╭─ EXCERPT TO READ
Following this, from July 6 to July 12, Danny Yung has invited artists from Tokyo, Seoul, Phnom Penh, Beijing, Nanjing, Chongqing, and Hong Kong to come together for intercultural creations. Spanning diverse forms including installation, contemporary theatre, contemporary dance, traditional opera, sound, and video, they will transform the theatre into a ritual altar. With a different performance every day, each session features a post-show talk, allowing the audience to extend their experience from viewing to discussion and participation, navigating the very questions posed in the theatre.
Director: Susie Au, Xie Shu
It’s an installation project and resists easy labelling. It holds image, sound, fragments of daily life, contemporary dance, shifting light, and theatre’s ghost. Not narrative theatre, but theatre as a question of enclosure: where does a body end and space begin? Where does memory become architecture?
Director: Steve Hui (aka NERVE)
Collaboration:
Makoto Matsushima (Tokyo / Dancer-Choreographer)
Cheng Pak-lun (Hong Kong / Theatre Performer)
Cheung Cheuk-mei (Hong Kong / Theatre Performer)
Cheung Man-yung (Hong Kong / Theatre Performer)
Mok Dik-long (Hong Kong / Theatre Performer)
Tang Lap-hang (Hong Kong / Theatre Performer)
Wang Lok-ki (Hong Kong / Theatre Performer)
The performance categorizes noise into seven distinct textures: the tedious, the out-of-tune, the nauseating, the absurd, the piercingly tragic, the torturous, and the bone-chilling. In our daily lives, “sound” is omnipresent—and perhaps the same can be said for “noise,” whether it manifests as chaotic disarray or as disciplined order.
Director: Edward Lam (Hong Kong / Theatre Director and Playwright)
Chief Creative Advisor: Kaili PENG
Collaborators: WANG Hung-yuan (Taipei / Performer), HUANG Ren-jie (Taipei / Performer), HO Ting Wai (Hong Kong / Visual Artist), Darwin NG (Hong Kong / Visual Artist)
Adapted from Director Edward Yang’s Original Work “A one and a two”
Licensed by Kailidoscope Pictures Inc.
╰─
_TRY IT_.
According to the theatre program text, into how many distinct textures does the performance about noise categorize it?
╭─ EXTRACTED MATERIAL
Calculated properties

* BaZrN2 (I-42d): OFR2 harmonic mean of the directional hole effective masses 0.917 m_e
* C8H12O4 (#2), at 4 gigapascals: r2SCAN+D3(BJ) (remark: doubtful) harmonic mean of the directional hole effective masses 2.031 m_e
* Sn5SiGe6 (#156), -2% (0001) biaxial strain: r²SCAN unit cell dimension a 4.182 Å, c-axis length 21.12 Å, crystallographic density Dx 5.489 g/cm³, average nearest-neighbour interatomic distance 2.533 Å, minimum first-shell distance around Si 2.517 Å, longest Si–X distance (X = first-shell neighbor) 2.606 Å
* CTe2 (#60), at 2 gigapascals: r2SCAN+D3(BJ) longest C–X distance (X = first-shell neighbor) 1.907 Å, volume change -19.87 %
╰─
_EXERCISE RESULT_.
Seven distinct textures.